Tai has long concentrated on rejuvenating the idealistic forms of traditional Chinese landscape painting. His dedication to the origin and development of “Mountain and Water Representation” (Shan Shui Tu Xiang) has attracted attention from prominent eyes in the field of art. His artworks are largely based on his artistic ideologies of monumental, classicizing landscapes that envelop the vast scope of contemporary human knowledge and experience. His earlier works faithfully harmonize with traditional landscape painting from Song Dynasty (960-1279), which is a golden age for both pictorial and astral arts. From 2013 on, with plentiful research Tai has done for his doctoral dissertation, he further expands his perspectives of art creations into cosmology, astrology, and how they intertwine with the aesthetics of painting. His reputed series Celestial Tales, and many others, can be found in the collection of the university museums of Harvard, Princeton, and Yale. Because of their ability to invite viewers and readers to interact with them corporeally, ritualistically, Tai’s artworks and scholarly writings are frequently discussed in art history classes at distinguished universities.

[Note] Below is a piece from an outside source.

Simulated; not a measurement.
{"material": "amorphous SiO₂/largely crystalline HfO₂ with an oxide layer of 50% C and 50% Gd", "family": "dipole layers between amorphous silica and largely crystalline hafnia", "design": {"dopant": "Gd", "codopant": "C", "share": 50}, "added_cations_1e14_per_cm2": {"C": 3.63, "Gd": 3.63}, "method": "Learned potentials made this structure. NEP89 quenched the two films, and PET-MAD relaxed them, and then, with every mass set to 25 u, melted the middle of the stack at 5000 K, held it at 3200 K for 4.5 ps, cooled it to 1400 K in 9 ps and then to 100 K, and relaxed it. r²SCAN in VASP at 420 eV (PAW, Γ point, dipole correction) then relaxed it for up to 12 steps, towards 0.12 eV/Å. Atoms tagged 0 stayed where the potentials put them, and those tagged 2 moved as one body. A threshold shift is the vacuum step of a blank, which is the same stack with a layer of HfO₂, less this stack's. The learned potential is poor for open 4f shells, so it melted Y in place of Gd, and only the DFT relaxation tells the two apart. There Gd is trivalent, with its 4f electrons held in the core, so their levels are left out of the gap. In trials with C alone, no chain of bonds joined the silica to the hafnia in 12 of 16 cells. The shift of such a cell is that of two separate faces with the oxide between them, and not of a bonded gate stack. About half of the carbon was free CO₂. Our DFT code has no PAW file of Eu, Gd or Yb with 4f in the core, so VASP calculated these cells. The undoped ones are our DFT code's.", "check_against_measurements": "This method missed its check: for six elements, differences between mean shifts were 0.32 V off, where 0.25 was allowed and predicting no change gives 0.44. That supports a large change's direction, and not its size. The other quantities are unchecked. No measured shift was compared for C. Measured with Gd alone, in other stacks: about −0.35 V from a cap of unknown dose, though +0.11 V without the gate's silicon overlayer (Caraveo-Frescas et al., Applied Physics Letters, 2012).", "limits": "There is no silicon channel, gate metal or fixed charge, and the layer was put at the interface by hand. The potentials have no explicit long-range electrostatics. PET-MAD's energies favour large dipoles more than r²SCAN's do, so it probably exaggerates differences between layers. The slab's free faces can set its gap. The melt's height is fixed by an assumed volume for each oxide, which the added thickness mostly repeats.", "note": "This is one small glass. Its step scatters from glass to glass by 0.6 to 1.2 V, depending on the layer, so only the mean of many is a prediction. A state's shares are of its weight inside VASP's PAW spheres, and another division would give other shares.", "zero_of_the_shifts": "The blank only adds HfO₂ to HfO₂, which should shift nothing, yet its vacuum step lies 0.26 ± 0.05 V from that of the stack with no layer, for an unknown cause. So the zero of these shifts is unsure by about that much, and those from the blank were mostly more negative than the measured ones.", "threshold_shift_of_all_cells_V": {"mean": -0.53, "standard_error": 0.09, "cells": 125, "mean_from_the_stack_with_no_layer": -0.276}, "r2SCAN": {"vacuum_step_hafnia_less_silica_eV": 1.216, "slab_gap_eV": 3.419, "highest_filled_state_shares": {"O": 0.93, "Si": 0.0, "Hf": 0.07, "Gd": 0.0, "C": 0.0}, "lowest_empty_state_shares": {"O": 0.43, "Si": 0.24, "Hf": 0.01, "Gd": 0.31, "C": 0.01}, "threshold_shift_V": -1.669, "largest_force_left_eV_per_angstrom": 0.212, "dopants": {"C": {"effective_coordination_number": 2.7, "oxygen_bond_angstrom": 1.257, "share_of_its_oxygens_on_Si": 0.18, "share_of_its_oxygens_on_Hf": 0.27}, "Gd": {"effective_coordination_number": 5.22, "oxygen_bond_angstrom": 2.293, "share_of_its_oxygens_on_Si": 0.37, "share_of_its_oxygens_on_Hf": 0.42}}, "Si_O_Si_bridges": 41, "oxygens_on_one_Si": 15, "O_O_bonds": 0}, "structure_from_the_learned_potentials": {"cell_angstrom": [10.5, 10.5, 30.0], "elements": "O O Si Si Si O O O Si O O Si O O Si O Si O Si Si O O O O O Si O Si O O O O Si O Si Si O O Si O O O O Si O O O O O O Si O O Si O O O O O O Si O Si O Si Si O O O Si Si O O O O O O O Hf O O Hf O Hf O Hf Hf O Hf O Hf Hf O O Hf O O O Hf O O O O O O Hf O O Hf O O Hf O O Hf O Hf O Hf O Hf Hf Hf O Hf O Hf O O O Hf O O O O O O O O O Hf O O Hf Gd O O O Gd Gd O C C O O O C O O O Gd O O O C O", "tags": "1110001110011001101110100001111000000010001001111010111100111110101110002211112111212211122112112221222112211121111121111221221112121211221111121111111111111111111111", "positions_angstrom": [[7.428, 2.233, 14.867], [9.843, 0.789, 10.588], [0.84, 6.459, 11.03], [5.177, 0.056, 6.894], [10.236, 8.836, 7.28], [8.065, 0.122, 8.593], [3.257, 3.673, 12.358], [3.898, 1.186, 10.227], [5.952, 3.804, 18.133], [1.141, 4.42, 7.673], [4.697, 5.555, 5.713], [1.651, 3.754, 12.659], [0.813, 2.33, 12.38], [2.021, 5.082, 5.309], [1.091, 3.98, 6.107], [1.834, 7.713, 11.433], [8.303, 1.218, 15.809], [6.965, 6.523, 6.857], [9.128, 10.094, 9.704], [4.512, 4.223, 9.203], [0.99, 6.241, 9.436], [5.476, 10.496, 8.457], [8.115, 6.852, 9.256], [4.266, 1.364, 6.495], [8.49, 2.088, 6.864], [3.159, 6.142, 5.839], [2.283, 10.496, 5.523], [4.941, 10.443, 10.024], [1.13, 5.088, 11.868], [1.534, 2.281, 10.075], [5.303, 9.776, 16.567], [9.384, 10.019, 6.484], [2.674, 8.983, 6.037], [4.204, 9.258, 6.614], [2.622, 1.268, 6.507], [8.585, 3.684, 6.52], [8.774, 4.814, 7.701], [2.877, 6.382, 7.426], [2.838, 1.864, 9.238], [6.706, 0.15, 6.288], [2.934, 7.616, 5.155], [1.292, 8.655, 6.869], [1.646, 10.394, 11.398], [8.154, 0.487, 7.015], [1.854, 2.555, 5.929], [8.449, 9.054, 10.754], [3.258, 5.181, 9.576], [7.058, 6.659, 14.296], [5.252, 3.887, 10.596], [9.471, 7.399, 7.087], [4.865, 3.79, 12.174], [7.084, 4.106, 5.93], [7.144, 6.952, 11.641], [0.806, 1.282, 11.129], [6.014, 0.055, 11.205], [5.658, 2.656, 12.954], [10.009, 3.853, 5.674], [5.543, 4.683, 8.077], [3.844, 9.176, 10.271], [9.8, 6.869, 11.336], [8.401, 7.423, 10.729], [5.552, 5.134, 12.909], [2.642, 9.107, 11.358], [2.164, 1.002, 8.067], [6.252, 6.624, 12.931], [2.068, 5.464, 8.49], [1.384, 3.893, 14.235], [3.677, 3.02, 8.514], [6.447, 4.647, 16.806], [8.352, 6.4, 7.719], [6.032, 5.204, 6.603], [10.206, 9.215, 8.86], [9.334, 3.339, 23.2], [1.828, 10.199, 22.581], [1.489, 9.426, 19.071], [2.103, 2.38, 16.658], [9.38, 8.572, 17.371], [2.223, 6.784, 18.962], [3.271, 8.6, 23.03], [2.382, 3.496, 19.303], [7.737, 4.397, 21.257], [0.471, 10.431, 20.826], [9.913, 8.683, 24.845], [5.778, 3.615, 21.814], [1.859, 1.604, 24.506], [3.04, 1.563, 22.843], [8.784, 8.5, 19.336], [3.833, 0.396, 18.578], [3.405, 2.349, 18.104], [4.088, 3.381, 22.996], [8.645, 1.42, 22.996], [0.948, 3.379, 20.69], [7.045, 9.039, 18.295], [6.769, 4.755, 23.741], [5.894, 0.186, 21.894], [5.455, 4.092, 19.789], [9.725, 7.033, 22.959], [7.171, 7.746, 24.771], [5.896, 6.619, 23.82], [2.818, 8.227, 21.098], [9.839, 10.174, 22.705], [1.464, 3.555, 22.707], [1.94, 8.651, 24.66], [6.838, 2.072, 22.534], [9.241, 4.682, 15.345], [0.585, 6.926, 24.42], [1.682, 6.815, 22.721], [1.81, 1.552, 21.018], [6.127, 7.614, 20.778], [7.595, 3.59, 18.67], [1.851, 5.03, 24.729], [5.929, 0.228, 18.485], [3.48, 9.284, 12.836], [4.673, 1.732, 21.337], [8.664, 1.791, 19.222], [7.588, 9.042, 21.074], [8.678, 5.243, 22.961], [7.599, 6.722, 19.604], [0.596, 3.312, 15.904], [10.102, 6.676, 19.034], [1.019, 6.869, 20.689], [2.982, 5.176, 23.021], [0.471, 3.388, 24.401], [4.83, 7.535, 12.756], [8.341, 8.542, 23.366], [9.855, 1.422, 24.688], [3.381, 8.858, 19.233], [10.216, 5.161, 21.148], [9.686, 1.738, 21.135], [7.338, 10.336, 23.364], [3.77, 5.366, 19.538], [9.875, 5.213, 24.741], [9.565, 10.491, 19.315], [5.355, 8.391, 22.583], [7.354, 6.858, 22.361], [5.166, 9.544, 20.201], [3.901, 6.766, 24.081], [4.266, 0.024, 23.268], [5.334, 7.614, 16.163], [10.327, 8.477, 20.836], [8.735, 5.043, 19.655], [2.345, 5.148, 21.015], [4.861, 5.669, 21.772], [0.647, 10.272, 24.294], [6.553, 0.76, 13.231], [5.484, 2.218, 17.811], [5.474, 9.382, 13.802], [10.068, 3.38, 19.118], [6.95, 4.384, 14.885], [7.546, 8.452, 16.139], [0.48, 5.384, 16.492], [2.818, 0.411, 14.933], [4.633, 8.755, 13.14], [4.227, 4.3, 17.813], [9.713, 6.901, 15.486], [4.74, 7.115, 19.342], [4.709, 8.603, 16.596], [3.502, 8.507, 17.093], [8.003, 10.316, 14.983], [6.98, 1.065, 20.013], [0.81, 7.692, 17.439], [1.928, 10.23, 15.219], [9.82, 1.824, 15.84], [7.833, 1.062, 17.372], [9.932, 5.708, 15.742], [3.705, 1.091, 14.624]]}, "structure_after_r2SCAN": {"cell_angstrom": [10.5, 10.5, 30.0], "elements": "O O Si Si Si O O O Si O O Si O O Si O Si O Si Si O O O O O Si O Si O O O O Si O Si Si O O Si O O O O Si O O O O O O Si O O Si O O O O O O Si O Si O Si Si O O O Si Si O O O O O O O Hf O O Hf O Hf O Hf Hf O Hf O Hf Hf O O Hf O O O Hf O O O O O O Hf O O Hf O O Hf O O Hf O Hf O Hf O Hf Hf Hf O Hf O Hf O O O Hf O O O O O O O O O Hf O O Hf Gd O O O Gd Gd O C C O O O C O O O Gd O O O C O", "tags": "1110001110011001101110100001111000000010001001111010111100111110101110002211112111212211122112112221222112211121111121111221221112121211221111121111111111111111111111", "positions_angstrom": [[7.316, 2.184, 14.802], [9.785, 0.798, 10.567], [0.78, 6.421, 11.048], [5.177, 0.056, 6.894], [10.236, 8.836, 7.28], [8.065, 0.122, 8.593], [3.146, 3.651, 12.386], [3.87, 1.184, 10.206], [5.543, 3.715, 17.941], [1.141, 4.42, 7.673], [4.697, 5.555, 5.713], [1.541, 3.736, 12.74], [0.736, 2.32, 12.356], [2.021, 5.082, 5.309], [1.091, 3.98, 6.107], [1.741, 7.711, 11.412], [8.104, 1.119, 15.753], [6.965, 6.523, 6.857], [9.11, 10.077, 9.711], [4.497, 4.21, 9.187], [0.973, 6.196, 9.449], [5.476, 10.496, 8.457], [8.087, 6.853, 9.237], [4.266, 1.364, 6.495], [8.49, 2.088, 6.864], [3.159, 6.142, 5.839], [2.283, 10.496, 5.523], [4.873, 10.404, 9.999], [1.059, 5.078, 11.919], [1.487, 2.295, 10.05], [4.872, 9.592, 16.425], [9.384, 10.019, 6.484], [2.674, 8.983, 6.037], [4.204, 9.258, 6.614], [2.622, 1.268, 6.507], [8.585, 3.684, 6.52], [8.774, 4.814, 7.701], [2.877, 6.382, 7.426], [2.807, 1.883, 9.243], [6.706, 0.15, 6.288], [2.934, 7.616, 5.155], [1.292, 8.655, 6.869], [1.581, 10.402, 11.322], [8.154, 0.487, 7.015], [1.854, 2.555, 5.929], [8.426, 9.029, 10.738], [3.26, 5.185, 9.564], [6.886, 6.683, 14.229], [5.178, 3.836, 10.585], [9.471, 7.399, 7.087], [4.742, 3.798, 12.157], [7.084, 4.106, 5.93], [7.074, 6.919, 11.588], [0.745, 1.297, 11.104], [5.918, -0.048, 11.195], [5.602, 2.732, 12.942], [10.009, 3.853, 5.674], [5.543, 4.683, 8.077], [3.727, 9.171, 10.171], [9.732, 6.816, 11.321], [8.351, 7.402, 10.727], [5.385, 5.172, 12.813], [2.547, 9.098, 11.289], [2.164, 1.002, 8.067], [6.126, 6.624, 12.846], [2.068, 5.464, 8.49], [1.216, 3.793, 14.303], [3.638, 3.03, 8.485], [6.081, 4.576, 16.628], [8.352, 6.4, 7.719], [6.032, 5.204, 6.603], [10.206, 9.215, 8.86], [8.887, 3.274, 22.926], [1.382, 10.135, 22.308], [1.084, 9.376, 18.831], [1.926, 2.154, 16.541], [8.928, 8.369, 17.11], [1.824, 6.721, 18.757], [2.824, 8.535, 22.756], [1.868, 3.535, 18.966], [7.308, 4.324, 20.997], [0.06, 10.357, 20.572], [9.466, 8.619, 24.571], [5.359, 3.569, 21.607], [1.412, 1.54, 24.233], [2.593, 1.499, 22.57], [8.402, 8.391, 19.114], [3.458, 0.269, 18.402], [3.066, 2.23, 18.101], [3.641, 3.317, 22.722], [8.199, 1.356, 22.722], [0.518, 3.33, 20.423], [6.637, 8.942, 18.132], [6.323, 4.691, 23.467], [5.435, 0.131, 21.67], [5.019, 3.992, 19.59], [9.278, 6.969, 22.685], [6.725, 7.682, 24.498], [5.449, 6.555, 23.546], [2.39, 8.172, 20.848], [9.392, 10.11, 22.431], [1.017, 3.491, 22.433], [1.493, 8.587, 24.386], [6.374, 2.007, 22.316], [9.098, 4.561, 15.192], [0.138, 6.861, 24.146], [1.236, 6.75, 22.448], [1.411, 1.5, 20.677], [5.721, 7.551, 20.531], [7.176, 3.484, 18.471], [1.405, 4.966, 24.456], [5.539, 0.119, 18.32], [3.402, 9.293, 12.742], [4.216, 1.658, 21.048], [8.245, 1.715, 19.057], [7.221, 8.919, 20.841], [8.232, 5.178, 22.687], [7.191, 6.631, 19.378], [0.405, 3.16, 15.992], [9.694, 6.586, 18.819], [0.584, 6.775, 20.446], [2.536, 5.111, 22.747], [0.024, 3.323, 24.127], [4.727, 7.532, 12.563], [7.895, 8.478, 23.093], [9.408, 1.358, 24.414], [2.97, 8.779, 19.021], [9.778, 5.072, 20.892], [9.291, 1.687, 20.887], [6.892, 10.272, 23.09], [3.349, 5.309, 19.304], [9.428, 5.149, 24.467], [9.124, 10.393, 19.104], [4.909, 8.326, 22.309], [6.901, 6.779, 22.11], [4.775, 9.459, 19.984], [3.454, 6.702, 23.808], [3.82, -0.041, 22.994], [4.73, 7.472, 15.811], [9.953, 8.405, 20.586], [8.313, 4.966, 19.404], [1.916, 5.073, 20.76], [4.425, 5.606, 21.521], [0.2, 10.208, 24.02], [6.342, 0.736, 13.276], [5.094, 2.109, 17.645], [5.359, 9.268, 13.792], [9.654, 3.288, 18.831], [6.794, 4.319, 14.756], [7.034, 8.4, 15.97], [0.265, 5.218, 16.494], [2.826, 0.507, 14.666], [4.529, 8.712, 13.052], [3.846, 4.199, 17.626], [9.807, 6.725, 15.158], [4.331, 7.054, 19.092], [4.181, 8.461, 16.349], [2.974, 8.414, 16.858], [7.759, 10.259, 14.879], [6.568, 0.967, 19.835], [0.477, 7.636, 17.189], [1.86, 10.376, 14.821], [9.635, 1.668, 15.874], [7.469, 0.948, 17.233], [9.854, 5.553, 15.572], [3.802, 1.121, 14.434]]}, "run_times": ["melt and quench of 2 cells with the learned potential PET-MAD, 64 runs (166 atoms): 3,452 to 7,091 s each on 4 vCPUs (AMD EPYC).", "r²SCAN relaxation in VASP, 126 runs (166 atoms): 1,033 to 8,499 s each on 16 vCPUs (AMD EPYC, Intel Xeon).", "HSE06 single point in VASP, 4 runs (166 atoms): 1,476 to 3,916 s each on 16 vCPUs (AMD EPYC)."]}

In 2015, The Art Institute of Chicago purchased Tai’s Celestial Tales 2014.1. The work can be found in the publication Paintings at the Art Institute of Chicago: Highlights of the Collection. In addition, Tai’s works also appear in the collection of the Freer Gallery of Art, the Minneapolis Institute of Art, the Nelson-Atkins Museum of Art, the Brooklyn Museum, the Asian Art museum San Francisco, the Nasher Museum of Art, the Seattle Art Museum, the Arthur M. Sackler Museum of Art and Archaeology at Peking University, the Museum of the Official Provisional Municipal Council of Macau, the Zhonghua Book Company, among others.